What is diet mentality? Well, for me, it’s the notion that I must weigh/measure something in order to lose weight. It’s the thought process that says, “I can’t eat that… or I MUST eat this.” It’s the idea that I need some outside source to police me (diet plan, eating guidelines, scale, tape measure…etc). It’s also a mindset that absorbs a lot of brain power.

Yeah, I’ve spent a lot of years there.

Hanging out in this new space is proving to be unfamiliar territory. Oh sure, the familiar beckons at every turn. You don’t need to go far to read, see, or hear something about this nation’s obsession with body image and food. To stay the course certainly feels like swimming against the flow. Still, there are some who have navigated these waters. I mentioned them in this post if you want to read some of their books. While I do not agree with Geneen Roth on everything, I do find her detailed view of the four stages of “breaking free” to be quite helpful.
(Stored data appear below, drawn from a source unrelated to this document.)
[DFT (PBEsol)] ordered Cd0.5Zn0.5Te (No. 160), (0001) in-plane biaxial strain of -1%: lattice strain Δd/d0 of the (0001) planes = 0.724 %
[hybrid DFT (HSE06)] SrMgZnF6 (P312), -0.5% biaxial strain in the (0001) plane: lattice strain Δd/d0 of the (0001) planes = 0.622 %
[DFT (r2SCAN)] CaPd4O8 (No. 166), (0001) in-plane biaxial strain of -1.5%: lattice strain Δd/d0 of the (0001) planes = 1.745 %
[hybrid DFT (HSE06)] K2MnGeF6 (R-3), +2% biaxial strain in the (0001) plane: lattice strain Δd/d0 of the (0001) planes = -2.099 %
[DFT (r2SCAN)] ZrTi6Sn4 (No. 166), (0001) in-plane biaxial strain of +2%: lattice strain Δd/d0 of the (0001) planes = -0.993 %
[DFT (r2SCAN)] 21H-SiC, (0001) in-plane biaxial strain of +1.5%: lattice strain Δd/d0 of the (0001) planes = -0.261 %
[r2SCAN+D3(BJ)] 3R-TaS2, (0001) in-plane biaxial strain of +0.5%: lattice strain Δd/d0 of the (0001) planes = -0.117 %
[DFT (r2SCAN)] In3Ga4SbAs6 (No. 160), (0001) in-plane biaxial strain of -1%: lattice strain Δd/d0 of the (0001) planes = 0.505 %
[DFT (PBEsol)] rhombohedral Cr2Se3 (R-3), -3% biaxial strain in the (0001) plane: lattice strain Δd/d0 of the (0001) planes = 2.769 %
[r2SCAN+rVV10] InSbS2 (No. 160), (0001) in-plane biaxial strain of +1.5%: lattice strain Δd/d0 of the (0001) planes = -1.640 %
[DFT (r2SCAN)] ordered Sn0.1875Ge0.75Si0.0625 (No. 160), (0001) in-plane biaxial strain of -1.6%: lattice strain Δd/d0 of the (0001) planes = 0.653 %
[DFT (r2SCAN)] LaYNi4Ga2 (No. 187), (0001) in-plane biaxial strain of +2.4%: lattice strain Δd/d0 of the (0001) planes = -2.547 %
[DFT (r2SCAN)] Li6UO6 (R-3m), +2% biaxial strain in the (0001) plane: lattice strain Δd/d0 of the (0001) planes = -1.000 %
[HSE06+D3] Ca2PbCl6 (No. 162), (0001) in-plane biaxial strain of -0.75%: lattice strain Δd/d0 of the (0001) planes = 0.744 %
[DFT (r2SCAN)] Mg6Rh2Pt (No. 164), (0001) in-plane biaxial strain of -2%: lattice strain Δd/d0 of the (0001) planes = 1.321 %
[DFT (r2SCAN)] Mn5Si3 (P63/mcm), +0.5% biaxial strain in the (0001) plane: lattice strain Δd/d0 of the (0001) planes = -0.287 %
[DFT (r2SCAN)] Hg7Se5Te2 (No. 160), (0001) in-plane biaxial strain of +1.5%: lattice strain Δd/d0 of the (0001) planes = -1.279 %
[DFT (PBEsol)] Sc2Al3BN6 (No. 146), (0001) in-plane biaxial strain of +2%: lattice strain Δd/d0 of the (0001) planes = -2.301 %
[DFT (r2SCAN)] NbNi2 (No. 194), (0001) in-plane biaxial strain of -2%: lattice strain Δd/d0 of the (0001) planes = 1.536 %
[DFT (PBEsol)] GaBN2 (P3m1), -1% biaxial strain in the (0001) plane: lattice strain Δd/d0 of the (0001) planes = 0.316 %
[r2SCAN+rVV10] Hf3SSe2Te3 (P3m1), -0.8% biaxial strain in the (0001) plane: lattice strain Δd/d0 of the (0001) planes = 0.465 %
[HSE06+D3] CS14 (No. 166), (0001) in-plane biaxial strain of -1.5%: lattice strain Δd/d0 of the (0001) planes = 1.009 %
[DFT (r2SCAN)] Hg3Zn5S6Se2 (No. 156), (0001) in-plane biaxial strain of +0.8%: lattice strain Δd/d0 of the (0001) planes = -0.577 %
[hybrid DFT (HSE06)] Pb3CdTe4 (No. 166), (0001) in-plane biaxial strain of +1.2%: lattice strain Δd/d0 of the (0001) planes = -1.245 %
Computed values

* ordered TlTe0.25Se0.75 (space group C2/c): r²SCAN+rVV10 (remark: the crystal is unstable) ΔE for loss of solid elemental Se -0.09 eV per Se atom
* Sr2MnSi2O7 melilite: r2SCAN maximum altermagnetic spin splitting 0.00 eV, mean altermagnetic spin-splitting energy ⟨ΔE⟩ 0.000 eV, energy by which the lowest altermagnetic ordering is favored over its best non-AM competitor 0.0 meV per magnetic atom
* AgGeF6 (space group P-1): r²SCAN+rVV10 theoretical density 4.92 g/cm³, decomposition energy ΔEd (compound minus competing phases) -63 meV per atom, cohesive energy 3.75 eV atom⁻¹
* ZnTiF6 (space group Fm-3m): HSE06 calculated direct gap Eg^dir 6.67 eV
* Ti3Nb2Ge3 (space group P63/mcm): r2SCAN theoretical density 6.78 g/cm³, decomposition energy ΔEd (compound minus competing phases) 47 meV per atom, cohesive energy 5.46 eV atom⁻¹, DOS at the Fermi level 0.65 per eV per atom
* ordered CaSe0.25S0.75 (space group Pm-3m): r2SCAN shear modulus of elasticity 41 GPa, modulus of elasticity 100 GPa
* Ti2NbTl(001) surface (space group Cmcm): r2SCAN E_surf 1.81 J m-2
* EuNi2Ga3 (space group Cmcm): r2SCAN theoretical density 8.06 g/cm³, decomposition energy ΔEd (compound minus competing phases) -46 meV per atom, cohesive energy 3.89 eV atom⁻¹, DOS at the Fermi level 0.59 per eV per atom
* BeSiAsP (space group Cc), (110) surface: r2SCAN E_surf 1.16 J m-2
* Fe7Al3 (space group C2/m): PBEsol+DMFT at 600 K with a fixed double counting magnetic-ion contribution to the states at the poorer edge of the DMFT gap (0 if there is no gap or a wide band sets it) 0.00 %, DMFT lasting moment m averaged over the Fe sites 1.61 μ_B
* CaNi4In6 (space group P-6m2): the RPA on formation and cohesion (on r²SCAN's orbitals) E_coh (RPA) 3.24 eV atom⁻¹
* HoAl (space group Cmcm): r2SCAN E_form -0.45 eV atom⁻¹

I am quite familiar with stages of recovery. I remember learning about and experiencing them when I went through bereavement classes and support groups years ago. Knowing that the stages are normal helps a person accept where they are in the process because they know it’s just a stage. The same is true for the stages associated with breaking free from dieting. Where am I? I think I’m somewhere between stage 2 and stage 3. I’m not fully in either one but I’m definitely seeing some of the benefits from stage three.

There is no set time to move through these stages. Of course, I do think I’m moving faster because I am rejecting diet mentality wholeheartedly. I’m refusing to let it sneak back in. This is probably the most difficult part for me. I’ve spent a lot of years thinking about dieting. It’s freed up some bandwidth in my head, which sometimes leaves me feeling a bit unsure of what to do with that space. I’ve been letting it rest mostly.

When we were really in the throes of grieving the death of our son, I remember someone asking one of the support group moderators how we should respond when someone asks, “how are you doing?” If you’ve been through the grief process, you know what a loaded question this can be. She told us to simply say, “I’m right on schedule.” If they require an explanation of such an unconventional response (the usual being “fine”). We can say, “I’m exactly where I should be in the grief process.” Of course, you can get even more specific if you want.

I used to ask the scale how I was doing, now I ask myself. My response? “I’m right on schedule.”

I’m going to leave you with this powerful video about “WEIGHT”.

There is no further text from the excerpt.